While social media services like Twitter had banned individual provocateurs such as Chuck Johnson and Milo Yiannopoulos prior to this, the wave of bans following Charlottesville included credit card companies, financial services, booking sites, and domain registrars.

I worried this set a precedent whereby those with views far enough outside the mainstream, whatever that may mean, would be denied not only the ability to voice their ideas publicly, but the ability to function in the modern world. …

… We’ll return to Twitter and other online services shortly, but let’s shift for the moment to another major story of the past few weeks: China’s new comprehensive “social credit” system, which tracks and rates citizens according to various government-approved and -disapproved behaviors. The stated goal is that citizens who have demonstrated sufficiently “anti-social” behavior will be “unable to move a single step.” Millions of attempts at booking flights and train trips have already been blocked for those with too low a rating.

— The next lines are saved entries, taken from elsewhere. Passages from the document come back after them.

First-principles data

formula  symmetry  system  theory  remark  result
SiO2 on Si(001) (model 2)  -  O atom (bonded to 2 Si at 1.62 to 1.64 Å with an angle of 138°; 2.7 Å from the defect's centre; 0.5 Å into the Si from the interface) at interstitial H (charge +1; 2.5 Å into the Si from the interface) in a stack  r2SCAN ΔSCF on HSE06 geometries  atoms' shifts narrowly missed their lab check; one small model of the interface; includes this model's interface dipole  O 1s core-electron binding energy shift (ΔCEBE), zeroed at the interior average of the amorphous SiO2 film without the defect -0.65 eV
amorphous In-Ga-Zn oxide (In:Ga:Zn = 3:1:2)  -  O atom (neighbours Ga at 1.88 Å (which has 3 O), Zn at 1.96 Å (4 O), In at 2.24 Å (5 O), Zn at 2.31 Å (4 O); 2.24 Å from the defect) at an O vacancy (charge 0; the missing O was bonded to 2 In, 1 Ga and 1 Zn; nearest metals Ga at 1.5 Å, In at 1.9 Å, Zn at 2.0 Å, In at 2.6 Å and Ga at 3.0 Å), 1 eV broadening, energy scale calibrated to ZnO's measured peak  r2SCAN with a full core hole  not checked against measurements; a learned potential made the glass  O K-edge absorption cross section at the 1st of 3 peaks 1.02 Mb; X-ray absorption cross-section σ at the 2nd of 3 O K-edge peaks 1.02 Mb; O K-edge absorption cross section at the 3rd of 3 peaks 0.46 Mb
clean TiN(100) slab  -  C atom (bonded to 3 H and C; 4.3 Å above the adsorbate-free surface's top heavy atom) of intact adsorbed tBuCOOH, adsorption density 0.86 nm⁻²  r2SCAN on r2SCAN+rVV10 geometries  at best metastable, as a reacted form is lower; the hole is probably overscreened in this small cell; a charge-transfer final state, so the main line may lie higher  Q_Bader of C (final state, incl. core-hole charge) -1.18 e; ΔN_Bader of the adsorbate (core-hole state minus ground state, overestimates charge transfer) 0.65
Si(100)-(2×1) with H-Si-Si-H surface dimers (one H per dimer atom)  -  reaction PCl3 → PCl2* + Cl*, simulation cell cross-section 1.18 nm²  r2SCAN+rVV10  not checked against measurements  reaction energy from the separated reactants to the adsorbed products, with the surface annealed -0.92 eV
α-cristobalite SiO2(101) surface with 4.9 single silanols/nm²  -  etch step (*O)2ZrF2 + HCl(g) → (*O)ZrClF2···*OH (HCl adding across the Zr-O back bond; once the site has reacted with 1 HF; Zr in place of the reacting Si atom; the site also has a dative bond to *OH), supercell cross-section 1.63 nm²  transition-state theory on HSE06-D3(BJ)//r2SCAN+rVV10  r2SCAN+rVV10 missed its lab check on barriers  log10 of the rate of passage through the TS in s⁻¹ per free site from the gas-phase reactant at 1 Torr and 250 °C 4.4; log10 of the rate of passage through the TS in s⁻¹ per free site from the gas-phase reactant at 1 Torr and 600 °C 3.8; log10 k (k in s⁻¹, reaction from the adsorbed state, 25 °C) 10.0; log10 k (k in s⁻¹, reaction from the adsorbed state, 250 °C) 11.1; log10 k (k in s⁻¹, reaction from the adsorbed state, 600 °C) 11.7
tetragonal Nb4CuSi  P4/mcc  crystal structure from r2SCAN  HSE06 + Boltzmann transport with a constant mean free path  the same calculation in r2SCAN missed its lab check; the mean Hall coefficient's sign depends on the scattering that is assumed; so anisotropic that a polycrystal's value can lie far from the mean  Hall carrier density at 295 K from the absolute value of the average Hall coefficient 13.7 ×10²² cm⁻³; Hall mobility at 295 K divided by the mean free path in nm 0.324 cm²/Vs
interstitial F at the Σ3 (112)[1-10] symmetric tilt grain boundary in RhAl with the CsCl structure  -  energetically preferred interstitial position, 0.87 nm² of boundary area per solute atom  r²SCAN  not checked against measurements  ΔE for moving the solute from an interstitial site in bulk RhAl to the segregation site (negative = downhill) -1.61 eV
isolated system of one neutral nickel atom and one neutral indium atom  -  most stable electronic state found, plus sign indicates excess positive charge on the In side  scalar-relativistic r2SCAN  -  dipole moment function μ(R) at R = 0.7 Å 0.28 D; dipole moment function μ(R) at R = 0.8 Å -0.47 D; dipole moment function μ(R) at R = 0.9 Å -0.10 D; dipole moment function μ(R) at R = 1 Å -0.45 D; dipole moment function μ(R) at R = 1.1 Å -1.00 D; dipole moment function μ(R) at R = 1.2 Å -1.00 D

With few exceptions, the Western reaction to a system wherein dissenters and troublemakers are locked out of the ability to function in everyday life has been horror. “So dystopian and authoritarian as to defy belief” commented Yale sociology professor Nicholas Christakis. Such a fusion of technology and totalizing control ought surely to remain in the pages of Orwell, right?

Absent from the discussion is the recognition that we in the open, liberal, tolerant West have been in the process of developing our own such system. True, our system is not implemented by the state. But the result, of denying “anti-social” elements access to the services most of us take for granted, is already occurring.